EXCERPT TO READ.
◆ ◆ ◆ ◆ ◆ ◆ ◆

LOUISVILLE, KY (WAVE) – When it comes to gas prices in Louisville, one thing has been consistent. Whether gas prices are rising or falling, gas stations that are close in proximity are close in price as well, whether they want to or not. Their prices are posted up where everyone can see them. But something different is happening around town over the past two months.

On October 4 in Middletown, gas stations across the street from each other, Circle K and Shell, were selling gas for $3.51 and $3.86 a gallon, a difference of 35 cents a gallon. Around the corner on Shelbyville Road, neighboring gas stations Speedway and Marathon were 32 cents different at $3.47 and $3.79.

On October 6 on Breckenridge Lane at the Watterson Expressway, Thornton's and Speedway were at $3.42. Marathon was at $3.99. That's 57 cents per gallon difference, for days not hours. The same day in Middletown, prices ranged from $3.46 to $3.86, a 40 cents per gallon difference.

On October 8 in the south end, where gas is typically cheaper, Speedway was at $3.37. Right next door, we saw a Marathon station 32 cents a gallon higher, which is also 32 cents higher than another Marathon station less than a mile down the road.

"You're one of the first people to bring it to my attention," said Roger Boyd, AAA Kentucky spokesperson.

So why did we see 54 cents a gallon difference on November 17 between stations less than a mile apart?

"I have a lot more questions than answers obviously at this time," said Boyd. "It might be a business model. There could be some gas stations that are perfectly content to have a very slow 50 cents, than a very fast 10 nickels."

◆ ◆ ◆ ◆ ◆ ◆ ◆

PROBLEM TO SOLVE.
In the Louisville gas price report, what price per gallon was the Marathon station on Breckenridge Lane at the Watterson Expressway charging on October 6?

◆ ◆ ◆ ◆ ◆ ◆ ◆

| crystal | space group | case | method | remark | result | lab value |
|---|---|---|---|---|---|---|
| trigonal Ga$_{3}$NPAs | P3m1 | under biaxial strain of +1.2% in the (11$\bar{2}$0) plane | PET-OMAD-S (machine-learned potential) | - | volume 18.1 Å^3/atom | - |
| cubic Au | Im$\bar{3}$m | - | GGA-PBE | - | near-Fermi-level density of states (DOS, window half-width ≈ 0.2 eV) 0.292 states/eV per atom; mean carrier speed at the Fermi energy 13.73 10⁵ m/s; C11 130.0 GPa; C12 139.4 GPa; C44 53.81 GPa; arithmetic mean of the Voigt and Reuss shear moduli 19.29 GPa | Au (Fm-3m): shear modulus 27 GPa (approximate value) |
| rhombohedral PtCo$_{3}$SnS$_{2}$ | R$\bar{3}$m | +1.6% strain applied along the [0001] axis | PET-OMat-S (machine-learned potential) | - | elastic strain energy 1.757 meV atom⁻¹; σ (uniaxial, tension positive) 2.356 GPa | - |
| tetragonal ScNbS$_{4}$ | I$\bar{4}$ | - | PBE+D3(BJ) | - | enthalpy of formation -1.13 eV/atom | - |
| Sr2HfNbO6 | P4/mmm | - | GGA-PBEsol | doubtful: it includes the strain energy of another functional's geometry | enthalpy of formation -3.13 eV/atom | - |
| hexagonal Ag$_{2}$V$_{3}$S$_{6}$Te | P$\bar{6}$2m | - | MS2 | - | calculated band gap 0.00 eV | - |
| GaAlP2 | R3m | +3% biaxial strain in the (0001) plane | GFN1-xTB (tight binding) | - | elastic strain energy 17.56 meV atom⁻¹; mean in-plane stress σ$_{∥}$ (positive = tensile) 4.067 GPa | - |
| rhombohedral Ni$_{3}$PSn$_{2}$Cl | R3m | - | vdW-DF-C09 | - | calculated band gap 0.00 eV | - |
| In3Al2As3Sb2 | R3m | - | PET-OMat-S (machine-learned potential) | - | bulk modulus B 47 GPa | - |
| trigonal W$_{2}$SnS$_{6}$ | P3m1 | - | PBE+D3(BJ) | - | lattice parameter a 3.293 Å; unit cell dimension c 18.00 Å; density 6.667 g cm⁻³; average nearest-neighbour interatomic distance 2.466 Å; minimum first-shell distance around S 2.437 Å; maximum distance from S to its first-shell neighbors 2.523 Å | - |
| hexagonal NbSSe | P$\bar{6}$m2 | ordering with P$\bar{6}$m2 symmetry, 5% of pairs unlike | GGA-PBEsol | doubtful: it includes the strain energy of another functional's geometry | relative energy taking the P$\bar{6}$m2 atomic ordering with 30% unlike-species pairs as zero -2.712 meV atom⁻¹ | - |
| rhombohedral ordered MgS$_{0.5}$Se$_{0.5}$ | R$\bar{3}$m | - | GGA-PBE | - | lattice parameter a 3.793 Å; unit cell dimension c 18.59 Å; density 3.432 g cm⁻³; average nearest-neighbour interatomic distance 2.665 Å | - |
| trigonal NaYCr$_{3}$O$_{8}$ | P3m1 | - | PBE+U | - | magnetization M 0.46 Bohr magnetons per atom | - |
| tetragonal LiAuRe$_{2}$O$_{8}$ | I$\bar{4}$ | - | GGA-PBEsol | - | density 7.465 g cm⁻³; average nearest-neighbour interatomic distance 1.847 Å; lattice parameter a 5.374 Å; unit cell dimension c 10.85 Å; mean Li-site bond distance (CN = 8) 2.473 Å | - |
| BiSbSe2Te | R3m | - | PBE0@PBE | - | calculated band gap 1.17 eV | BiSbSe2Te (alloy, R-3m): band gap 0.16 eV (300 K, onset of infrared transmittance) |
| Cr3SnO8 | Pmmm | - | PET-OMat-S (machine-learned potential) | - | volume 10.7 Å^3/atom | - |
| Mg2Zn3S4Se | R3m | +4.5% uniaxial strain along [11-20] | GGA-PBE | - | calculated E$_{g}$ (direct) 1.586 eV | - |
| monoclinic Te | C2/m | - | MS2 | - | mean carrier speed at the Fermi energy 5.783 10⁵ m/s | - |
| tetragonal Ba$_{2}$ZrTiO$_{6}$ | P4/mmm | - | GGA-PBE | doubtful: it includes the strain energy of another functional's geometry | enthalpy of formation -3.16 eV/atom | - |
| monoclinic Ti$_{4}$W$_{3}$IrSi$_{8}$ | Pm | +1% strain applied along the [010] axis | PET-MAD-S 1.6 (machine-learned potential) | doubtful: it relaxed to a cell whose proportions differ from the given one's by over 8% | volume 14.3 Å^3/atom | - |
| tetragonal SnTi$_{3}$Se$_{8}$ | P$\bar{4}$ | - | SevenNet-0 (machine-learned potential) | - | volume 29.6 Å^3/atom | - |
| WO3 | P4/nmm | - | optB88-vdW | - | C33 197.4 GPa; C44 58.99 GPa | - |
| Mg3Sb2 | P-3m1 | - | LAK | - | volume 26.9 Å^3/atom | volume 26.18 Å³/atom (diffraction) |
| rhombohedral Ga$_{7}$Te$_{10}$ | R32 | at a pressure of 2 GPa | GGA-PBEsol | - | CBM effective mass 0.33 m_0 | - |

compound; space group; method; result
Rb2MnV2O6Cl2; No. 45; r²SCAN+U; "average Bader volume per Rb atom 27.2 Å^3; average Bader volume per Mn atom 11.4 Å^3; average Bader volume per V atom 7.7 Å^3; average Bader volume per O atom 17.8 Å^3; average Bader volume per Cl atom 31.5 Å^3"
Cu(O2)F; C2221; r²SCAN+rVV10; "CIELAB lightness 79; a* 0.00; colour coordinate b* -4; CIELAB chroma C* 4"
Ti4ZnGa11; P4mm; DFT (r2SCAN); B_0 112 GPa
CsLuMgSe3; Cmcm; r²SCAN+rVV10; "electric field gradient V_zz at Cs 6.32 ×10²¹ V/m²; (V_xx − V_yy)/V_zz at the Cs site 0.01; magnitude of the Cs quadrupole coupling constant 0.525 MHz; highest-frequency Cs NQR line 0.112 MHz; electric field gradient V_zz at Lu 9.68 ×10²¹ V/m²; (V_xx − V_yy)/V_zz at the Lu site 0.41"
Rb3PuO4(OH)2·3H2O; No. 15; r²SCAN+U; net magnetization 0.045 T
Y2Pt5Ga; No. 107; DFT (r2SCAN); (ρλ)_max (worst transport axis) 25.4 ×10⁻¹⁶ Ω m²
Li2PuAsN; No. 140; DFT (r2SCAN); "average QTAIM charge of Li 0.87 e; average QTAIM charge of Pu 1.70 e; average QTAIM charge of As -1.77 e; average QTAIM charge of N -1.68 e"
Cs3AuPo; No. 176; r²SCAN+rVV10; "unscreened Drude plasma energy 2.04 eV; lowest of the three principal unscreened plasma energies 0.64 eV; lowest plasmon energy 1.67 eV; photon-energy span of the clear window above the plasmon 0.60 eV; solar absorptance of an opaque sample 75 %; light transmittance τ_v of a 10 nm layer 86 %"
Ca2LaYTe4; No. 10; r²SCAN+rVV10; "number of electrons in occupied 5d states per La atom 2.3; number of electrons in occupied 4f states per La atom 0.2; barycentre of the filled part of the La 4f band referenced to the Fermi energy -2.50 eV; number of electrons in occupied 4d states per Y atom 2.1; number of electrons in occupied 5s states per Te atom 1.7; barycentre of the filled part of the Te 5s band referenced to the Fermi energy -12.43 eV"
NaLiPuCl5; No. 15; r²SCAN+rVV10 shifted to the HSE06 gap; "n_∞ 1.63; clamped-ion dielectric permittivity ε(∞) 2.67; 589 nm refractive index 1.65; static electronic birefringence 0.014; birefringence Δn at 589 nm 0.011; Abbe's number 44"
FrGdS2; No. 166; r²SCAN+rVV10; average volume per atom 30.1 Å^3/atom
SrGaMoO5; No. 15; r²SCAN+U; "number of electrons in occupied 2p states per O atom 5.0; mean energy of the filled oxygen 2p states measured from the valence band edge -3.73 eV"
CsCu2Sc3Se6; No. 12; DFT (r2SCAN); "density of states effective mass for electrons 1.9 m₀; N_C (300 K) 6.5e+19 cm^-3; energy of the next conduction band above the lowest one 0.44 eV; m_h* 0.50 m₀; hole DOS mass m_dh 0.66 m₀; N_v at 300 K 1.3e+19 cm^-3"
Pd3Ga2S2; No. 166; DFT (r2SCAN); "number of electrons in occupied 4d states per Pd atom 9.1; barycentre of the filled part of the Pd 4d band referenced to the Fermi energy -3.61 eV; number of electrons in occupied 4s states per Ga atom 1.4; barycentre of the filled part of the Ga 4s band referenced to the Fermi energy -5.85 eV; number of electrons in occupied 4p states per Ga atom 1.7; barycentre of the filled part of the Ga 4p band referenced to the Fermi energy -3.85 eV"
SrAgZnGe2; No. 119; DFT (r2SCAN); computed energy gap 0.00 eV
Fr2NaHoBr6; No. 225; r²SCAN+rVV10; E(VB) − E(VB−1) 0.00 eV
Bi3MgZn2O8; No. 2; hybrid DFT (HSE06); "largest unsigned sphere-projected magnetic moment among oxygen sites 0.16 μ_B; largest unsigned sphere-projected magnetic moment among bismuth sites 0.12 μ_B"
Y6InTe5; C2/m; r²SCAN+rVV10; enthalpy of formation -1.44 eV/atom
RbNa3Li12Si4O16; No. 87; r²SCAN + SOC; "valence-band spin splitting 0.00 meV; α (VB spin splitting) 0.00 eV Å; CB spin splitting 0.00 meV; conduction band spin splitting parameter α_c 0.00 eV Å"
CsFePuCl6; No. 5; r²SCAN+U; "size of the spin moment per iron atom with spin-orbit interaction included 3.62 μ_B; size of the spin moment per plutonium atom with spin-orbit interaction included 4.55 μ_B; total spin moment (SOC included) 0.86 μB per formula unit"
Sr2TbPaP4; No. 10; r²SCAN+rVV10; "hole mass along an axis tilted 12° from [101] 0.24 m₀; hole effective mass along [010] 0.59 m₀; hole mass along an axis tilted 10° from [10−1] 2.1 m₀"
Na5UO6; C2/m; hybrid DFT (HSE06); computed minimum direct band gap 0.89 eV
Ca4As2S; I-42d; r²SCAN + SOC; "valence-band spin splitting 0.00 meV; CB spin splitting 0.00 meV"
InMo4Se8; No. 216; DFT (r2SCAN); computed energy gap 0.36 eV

◆ ◆ ◆ ◆ ◆ ◆ ◆

SOLUTION BELOW.
$3.99 a gallon.